The Alexander von Humboldt Foundation has chosen Robert Coe and James Zachos, both professors of Earth and planetary sciences at UC Santa Cruz, to receive Humboldt Research Awards this year. The award is conferred in recognition of lifetime achievements in research and provides support for the recipient to carry out research projects in cooperation with specialist colleagues in Germany.
Zachos will be working with colleagues at the University of Bremen to continue his research on global warming and the linkage between Earth's climate and the carbon cycle. In particular, they will evaluate carbon cycle dynamics, ocean acidification, and carbon sequestration, using prehistoric episodes of ocean acidification as case studies. These rare events involved the relatively rapid release of large masses of carbon into the atmosphere, triggering global warming.

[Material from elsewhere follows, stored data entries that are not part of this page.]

A Pb-on-Ga substitution in LaGaAl (space group P6<sub>3</sub>/mmc) (1 in 8) was studied in MS-PBEl, where its density of states within about 0.4 eV of the Fermi level equals 0.541 states/eV per atom.
TaNb3Co4P4 (space group Pm) was studied in r2SCAN, where its density of states within about 0.4 eV of the Fermi level equals 0.672 states/eV per atom and its energy of mixing from TaCoP and NbCoP in the Pnma structure equals -1.313 meV/atom.
Ta<sub>2</sub>Pd<sub>9</sub>Te (space group P4/mmm) was studied in HSE06, where its density of states within about 0.4 eV of the Fermi level equals 0.268 states/eV per atom.
A neutral Bi-on-Pt antisite in Pt<sub>2</sub>SnBi (space group P-6m2) (32-atom cell) was studied in r2SCAN, where its density of states within about 0.4 eV of the Fermi level equals 0.411 states/eV per atom.
Cu7Al (space group Fm-3m) was studied in LDA, where its density of states within about 0.4 eV of the Fermi level equals 0.289 states/eV per atom.
A neutral Fe vacancy (site 1 of 3) in Fe<sub>5</sub>Co<sub>6</sub>Ga (space group Immm) (24-atom cell) was studied in PBEsol, where its density of states within about 0.4 eV of the Fermi level equals 0.650 states/eV per atom, its spin polarisation near the Fermi level equals -30.10 %, its net spin moment of the cell equals 41.45 μB and its largest spin moment on one atom equals 2.732 μB.
TaMnIrRh (space group I-4m2) was studied in OFR2, where its density of states within about 0.4 eV of the Fermi level equals 0.785 states/eV per atom and its largest spin moment on one atom equals 3.001 μB.
A neutral Zn-on-Cu antisite (13-fold site) in TaCu3Zn2 (space group P4/mmm) (24-atom cell) was studied in r2SCAN+SOC, where its density of states within about 0.4 eV of the Fermi level equals 0.367 states/eV per atom.
A neutral Ru interstitial in LaTa2Ru3 (space group P4/mmm) (24-atom cell) was studied in r2SCAN+SOC, where its density of states within about 0.4 eV of the Fermi level equals 0.581 states/eV per atom.
Within HSE06, Ca<sub>2</sub>ScMoO<sub>6</sub> (space group C2/m) is found to have a density of states within about 0.4 eV of the Fermi level of 0.006 states/eV per atom and a largest spin moment on one atom of 0.601 μB.
Within r2SCAN, a neutral Pd vacancy (11-fold site) in Pd3Ni3Ag2Sn4 (space group P2/m) (24-atom cell) is found to have a density of states within about 0.4 eV of the Fermi level of 0.379 states/eV per atom.
TiNb3C2N2 (space group R3m) was studied in r2SCAN+SOC, where its density of states within about 0.4 eV of the Fermi level equals 0.310 states/eV per atom.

Coe will spend fall quarter this year working with colleagues at Ludwig-Maximilians University in Munich to study "geomagnetic superchrons." These are unusually long periods of time when Earth's magnetic field did not reverse its polarity. The geologic record shows that the magnetic field has changed directions many times--about five times per million years on average during the past 20 million years. Superchrons, however, can last tens of millions of years; the most recent lasted from 121 million years ago to 84 million years ago.
"Why the field stops reversing for such long periods of time is still not known, but it seems likely that superchrons signal special conditions in Earth's lowermost mantle that may have significant geological manifestations on the surface," Coe said.
The Humboldt Foundation grants up to 100 Humboldt Research Awards annually, each valued at 60,000 euros.